Adds Anbar: “We are not far off from being able to detect Earth-like planets elsewhere in the galaxy, and eventually we will be able to use telescopes to measure the oxygen content of their atmospheres. If we find that none of them have undergone a Great Oxidation Event, what will that mean about life? Is it inevitable that the evolution of oxygen-producing organisms results in an oxygen-rich atmosphere? Our results indicate that the connection is not so simple.”
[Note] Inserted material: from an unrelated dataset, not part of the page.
1. delafossite CuInO2 [R-3m]: DFT (PBEsol) (remark: without LO-TO splitting) top zone-centre optical mode 655 1/cm [experiment: highest zone-centre phonon 678 cm⁻¹ (3-layer polytype, powder, Raman)]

“These results are the culmination of a successful effort to recover suitable rock material, and to test hypotheses regarding the evolution of biogeochemical cycles in early Earth, which is largely unknown,” says Enriqueta Barrera, program director in the National Science Foundation (NSF)’s Division of Earth Sciences.

The findings from the Anbar-led team are reported in “A Whiff of Oxygen Before the Great Oxidation Event?” Authors on the paper include Duan, Arnold, Gordon, Buick, Kaufman and Brian Kendall, a doctoral student at the University of Alberta who was a visiting graduate student at ASU in 2006. Other authors are Timothy Lyons of the University of California, Robert A. Creaser of the University of Alberta, Clinton Scott of the University of California-Riverside, and Jessica Garvin, University of Washington.

The findings from the Kaufman-led team are reported in “Late Archean Biospheric Oxygenation and Atmospheric Evolution.” Authors include Anbar, Arnold, Buick, Garvin and Lyons. Also, David Johnston, James Farquhar and Andrew Masterson, of the University of Maryland-College Park, and Steve Bates, University of California-Riverside.

Together, these papers provide “compelling new evidence” of early oxygen, Anbar says. The question he now asks is, “Can we find evidence that oxygen was produced even earlier?”